_YOUR TASKS_
#1 Which scripture readings does the sermon list at its top?
#2 According to the sermon, who coined the catch cry "justification by faith alone"?

_TEXT UNDER STUDY_
Sermon for Seventeenth Sunday after Pentecost,
16 September 2018
Proverbs 1:20-33
Ps 19
James 2:18-26
Mark 8:27-38
Today we again have 4 diverse readings. However in their own way, each addresses a human response, or lack of response, to God’s grace.
Today’s Proverbs reading is an introductory chapter to the collection of proverb writings. This book is part of the Old Testament collection of Wisdom tradition literature. In a sense it is poetic or illusionary rather than literal or proscriptive.
Proverbs personifies wisdom as a prophetess who unsuccessfully calls God’s people from their waywardness and complacency. Here we have this prophetess carrying Yahweh’s message, God’s message into the very heart of the city; into the squares and busiest corners.
The psalm, and again another longish reading, declares that the Torah, God’s law is God’s gift to enliven the simple minded and refresh the soul. Aware of the difficulty of obedience the psalmist prays for forgiveness for hidden faults and protection from presumptuous sins.
The James reading is almost a repeat of last week
re-emphasising that a faith not lived out is pointless; “a person is justified by works, what they do, and not by faith alone.” This was red rag to a bull for reformer Martin Luther who coined the protest reformation catch cry of ‘justification by faith alone’. But that debate is for another time.
The gospel reading presents a very difficult scenario, when Mark tells of Jesus “teaching the disciples that the Son of Man must undergo great suffering and be rejected and killed and after three days rise again.”
When Bp Jeremy was here on Monday he told this little story about the priest doing a children’s talk at the parish family service. He asked the children at his feet, “What is brown and has a bushy tail, eats nuts and lives in a tree?”. This seemed to stump the children until one boy reluctantly put up his hand and answered, “Well the answer is Jesus, but really it sounds like a squirrel to me”.
I wonder if Peter was doing something similar when Jesus asked the disciples “who do you say that I am”. As today’s gospel reading unfolds it is quite obvious that Peter thought he got the answer right, “You are the Messiah” but did not understand what Jesus’s Messiahship was really about. I think this is the great challenge for us, as we reflect upon that question. No doubt we too would answer Messiah, or more probably, Lord and Saviour. But bearing in mind what James also says to us today, “A person is justified, i.e. put right with God, by works, what they do and how they live, and not by faith alone,” then what does Jesus have to say to us about our works, our lives, in the light of that profession. What are we to do; we who proclaim Jesus as Messiah, or Lord and Saviour, and seek to be his disciples or followers. Today’s Gospel gives us three clear directives.

_DATA FOR REVIEW_
Relaxed crystal structures

K4AgTe3 (I4/mcm), relaxed in r2SCAN+rVV10:
{"group": "I4/mcm", "cell": {"a": 12.995, "c": 6.15}, "sites": [["K", "16k", 0.0888, 0.2278, 0], ["Ag", "4b", 0, 0.5, 0.25], ["Te", "4a", 0, 0, 0.25], ["Te", "8h", 0.1397, 0.6397, 0]]}

Mg3P8Te3 (P21/m), relaxed in r2SCAN+rVV10:
{"group": "P2_1/m", "cell": {"a": 4.615, "b": 13.281, "c": 12.382, "beta": 90}, "sites": [["P", "4f", 0.0908, 0.0004, 0.0844], ["P", "2e", 0.0946, 0.25, 0.0831], ["P", "2e", 0.9131, 0.25, 0.9142], ["P", "4f", 0.412, 0.1247, 0.0853], ["P", "4f", 0.4065, 0.6253, 0.0835], ["Te", "2e", 0.7488, 0.25, 0.3662], ["Te", "4f", 0.7506, 0.5834, 0.3663], ["Mg", "2e", 0.2495, 0.25, 0.4951], ["Mg", "4f", 0.2503, 0.5833, 0.4952]]}

Mg3P16Te3 (Pmn21), relaxed in r2SCAN+rVV10:
{"group": "Pmn2_1", "cell": {"a": 13.242, "b": 17.774, "c": 4.565}, "sites": [["P", "2a", 0, 0.209, 0.0916], ["P", "4b", 0.2497, 0.2095, 0.0893], ["P", "2a", 0.5, 0.21, 0.087], ["P", "4b", 0.1252, 0.2098, 0.4133], ["P", "4b", 0.3752, 0.2091, 0.4101], ["P", "2a", 0, 0.0908, 0.9133], ["P", "4b", 0.2502, 0.0913, 0.9119], ["P", "2a", 0.5, 0.0916, 0.9104], ["P", "4b", 0.1249, 0.0915, 0.5902], ["P", "4b", 0.3749, 0.091, 0.5881], ["Te", "2a", 0, 0.406, 0.75], ["Te", "4b", 0.3333, 0.406, 0.7523], ["Mg", "2a", 0, 0.4973, 0.2507], ["Mg", "4b", 0.3333, 0.4972, 0.2519]]}

MgP8Te (P21/m), relaxed in r2SCAN+rVV10:
{"group": "P2_1/m", "cell": {"a": 4.541, "b": 13.229, "c": 23.136, "beta": 89.99}, "sites": [["P", "4f", 0.0876, 0, 0.0455], ["P", "2e", 0.0878, 0.25, 0.0456], ["P", "2e", 0.0873, 0.75, 0.0455], ["P", "4f", 0.4125, 0.125, 0.0455], ["P", "4f", 0.4122, 0.625, 0.0456], ["P", "4f", 0.911, 0.1251, 0.1859], ["P", "4f", 0.9128, 0.6249, 0.1854], ["P", "4f", 0.5874, -0.0001, 0.1856], ["P", "2e", 0.5862, 0.25, 0.1853], ["P", "2e", 0.5887, 0.75, 0.186], ["P", "4f", 0.0861, 0.1249, 0.2769], ["P", "4f", 0.089, 0.6252, 0.2763], ["P", "4f", 0.4116, 0.0002, 0.2766], ["P", "2e", 0.4096, 0.25, 0.2762], ["P", "2e", 0.4137, 0.75, 0.277], ["Te", "2e", 0.7516, 0.25, 0.4275], ["Te", "4f", 0.7493, 0.5833, 0.4275], ["Mg", "2e", 0.2508, 0.25, 0.4982], ["Mg", "4f", 0.2496, 0.5833, 0.4982]]}

MgP3Te (P21), relaxed in r2SCAN+rVV10:
{"group": "P2_1", "cell": {"a": 4.503, "b": 6.574, "c": 35.638, "beta": 86.62}, "sites": [["P", "2a", 0.0719, 0.0013, 0.0298], ["P", "2a", 0.0716, 0.5018, 0.0297], ["P", "2a", 0.3994, 0.2517, 0.0297], ["P", "2a", 0.3999, 0.7514, 0.0296], ["P", "2a", 0.8229, 0.2514, 0.1193], ["P", "2a", 0.8244, 0.752, 0.1207], ["P", "2a", 0.4944, 0.0009, 0.121], ["P", "2a", 0.4962, 0.5024, 0.1215], ["P", "2a", -0.0362, 0.2515, 0.1787], ["P", "2a", -0.0329, 0.7521, 0.1802], ["P", "2a", 0.2944, 0.0032, 0.1806], ["P", "2a", 0.291, 0.5, 0.1808], ["Te", "2a", 0.8534, 0.0874, 0.274], ["Mg", "2a", 0.3467, 0.3034, 0.2889], ["Te", "2a", 0.324, 0.611, 0.3414], ["Mg", "2a", 0.825, 0.8635, 0.3395], ["Te", "2a", 0.7947, 0.1089, 0.4042], ["Mg", "2a", 0.2942, 0.3609, 0.4052], ["Te", "2a", 0.2647, 0.6105, 0.4685], ["Mg", "2a", 0.765, 0.8613, 0.4679]]}

ZnP8Te (P21/m), relaxed in r2SCAN+rVV10:
{"group": "P2_1/m", "cell": {"a": 4.408, "b": 13.173, "c": 22.876, "beta": 90.01}, "sites": [["P", "4f", 0.0831, 0, 0.0465], ["P", "2e", 0.0834, 0.25, 0.0466], ["P", "2e", 0.0829, 0.75, 0.0464], ["P", "4f", 0.4171, 0.125, 0.0465], ["P", "4f", 0.4168, 0.625, 0.0465], ["P", "4f", 0.9161, 0.1251, 0.1873], ["P", "4f", 0.9177, 0.6249, 0.1866], ["P", "4f", 0.5834, -0.0001, 0.187], ["P", "2e", 0.5823, 0.25, 0.1864], ["P", "2e", 0.5846, 0.75, 0.1875], ["P", "4f", 0.0821, 0.1249, 0.2803], ["P", "4f", 0.0849, 0.6251, 0.2795], ["P", "4f", 0.417, 0.0002, 0.2799], ["P", "2e", 0.415, 0.25, 0.2793], ["P", "2e", 0.419, 0.75, 0.2805], ["Te", "2e", 0.7552, 0.25, 0.43], ["Te", "4f", 0.7473, 0.5834, 0.4301], ["Zn", "2e", 0.2528, 0.25, 0.4998], ["Zn", "4f", 0.2486, 0.5834, 0.5]]}

In2PTe (P-3m1), relaxed in r2SCAN+rVV10:
{"group": "P-3m1", "cell": {"a": 4.232, "c": 15.815}, "sites": [["In", "2c", 0, 0, 0.0886], ["P", "2d", "1/3", "2/3", 0.1462], ["In", "2d", "1/3", "2/3", 0.3032], ["Te", "2d", "1/3", "2/3", 0.608]]}

MgP4Te (Pc), relaxed in r2SCAN+rVV10:
{"group": "Pn", "cell": {"a": 4.498, "b": 40.915, "c": 6.579, "beta": 89.99}, "sites": [["P", "2a", 0.914, 0.0395, 0.0015], ["P", "2a", 0.9138, 0.0395, 0.5014], ["P", "2a", 0.5858, 0.0396, 0.2514], ["P", "2a", 0.5859, 0.0396, 0.7516], ["P", "2a", 0.0854, 0.0912, 0.0013], ["P", "2a", 0.0853, 0.0912, 0.5017], ["P", "2a", 0.4132, 0.0913, 0.2516], ["P", "2a", 0.4137, 0.0912, 0.7513], ["P", "2a", 0.8735, 0.169, 0.2514], ["P", "2a", 0.8757, 0.1703, 0.752], ["P", "2a", 0.5456, 0.1706, 0.0009], ["P", "2a", 0.5477, 0.171, 0.5024], ["P", "2a", 0.0418, 0.2207, 0.2514], ["P", "2a", 0.0458, 0.222, 0.7521], ["P", "2a", 0.3736, 0.2224, 0.0031], ["P", "2a", 0.3702, 0.2226, 0.4999], ["Te", "2a", 0.9748, 0.3035, 0.0884], ["Mg", "2a", 0.4751, 0.3165, 0.3046], ["Te", "2a", 0.4769, 0.3621, 0.612], ["Mg", "2a", 0.977, 0.3605, 0.8646], ["Te", "2a", 0.977, 0.4167, 0.1099], ["Mg", "2a", 0.4769, 0.4176, 0.3621], ["Te", "2a", 0.4771, 0.4726, 0.6115], ["Mg", "2a", 0.977, 0.4721, 0.8624]]}

MgP4Te (P21), relaxed in r2SCAN+rVV10:
{"group": "P2_1", "cell": {"a": 4.496, "b": 6.58, "c": 50.851, "beta": 87.56}, "sites": [["P", "2a", 0.0759, 0.0001, 0.0208], ["P", "2a", 0.0759, 0.5001, 0.0208], ["P", "2a", 0.4041, 0.2501, 0.0208], ["P", "2a", 0.4041, 0.7501, 0.0208], ["P", "2a", 0.8794, 0.2502, 0.0845], ["P", "2a", 0.8793, 0.7501, 0.0845], ["P", "2a", 0.5512, 0.0002, 0.0845], ["P", "2a", 0.5511, 0.5001, 0.0846], ["P", "2a", 0.0309, 0.2499, 0.1262], ["P", "2a", 0.0307, 0.7503, 0.1262], ["P", "2a", 0.3592, 0, 0.1261], ["P", "2a", 0.3587, 0.5002, 0.1262], ["P", "2a", 0.7963, 0.5001, 0.1889], ["P", "2a", 0.798, 0.0006, 0.1899], ["P", "2a", 0.4677, 0.2495, 0.1901], ["P", "2a", 0.4697, 0.751, 0.1904], ["P", "2a", 0.9447, 0.5001, 0.2305], ["P", "2a", 0.9481, 0.0008, 0.2315], ["P", "2a", 0.2758, 0.2518, 0.2318], ["P", "2a", 0.2724, 0.7487, 0.232], ["Te", "2a", 0.8456, 0.335, 0.2972], ["Mg", "2a", 0.3409, 0.5512, 0.3078], ["Te", "2a", 0.3249, 0.8588, 0.3444], ["Mg", "2a", 0.8256, 0.1115, 0.3431], ["Te", "2a", 0.8038, 0.3566, 0.3885], ["Mg", "2a", 0.3034, 0.6089, 0.3891], ["Te", "2a", 0.2821, 0.8584, 0.4334], ["Mg", "2a", 0.7823, 0.1094, 0.4331], ["Te", "2a", 0.7608, 0.3579, 0.4777], ["Mg", "2a", 0.2607, 0.6088, 0.4779]]}

MgP4Te (Pmn21), relaxed in r2SCAN+rVV10:
{"group": "Pmn2_1", "cell": {"a": 6.713, "b": 38.068, "c": 4.259}, "sites": [["P", "2a", 0, 0.0414, 0.92], ["P", "2a", 0.5, 0.0414, 0.9198], ["P", "4b", 0.25, 0.0421, 0.5774], ["P", "2a", 0, 0.0977, 0.0772], ["P", "2a", 0.5, 0.0976, 0.0771], ["P", "4b", 0.2501, 0.0983, 0.4197], ["P", "4b", 0.2499, 0.1808, 0.9106], ["P", "2a", 0, 0.1819, 0.5673], ["P", "2a", 0.5, 0.1826, 0.5692], ["P", "4b", 0.2496, 0.2369, 0.0659], ["P", "2a", 0, 0.2383, 0.4103], ["P", "2a", 0.5, 0.2387, 0.4067], ["Te", "2a", 0, 0.3246, 0.9948], ["Mg", "4b", 0.2246, 0.3589, 0.494], ["Te", "2a", 0.5, 0.3858, 0.9941], ["Te", "2a", 0, 0.4235, 0.4945], ["Mg", "4b", 0.2534, 0.4521, 0.9945], ["Te", "2a", 0.5, 0.4835, 0.4945]]}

_SOLUTIONS BELOW_
#1 Proverbs 1:20-33; Ps 19; James 2:18-26; Mark 8:27-38

#2 Martin Luther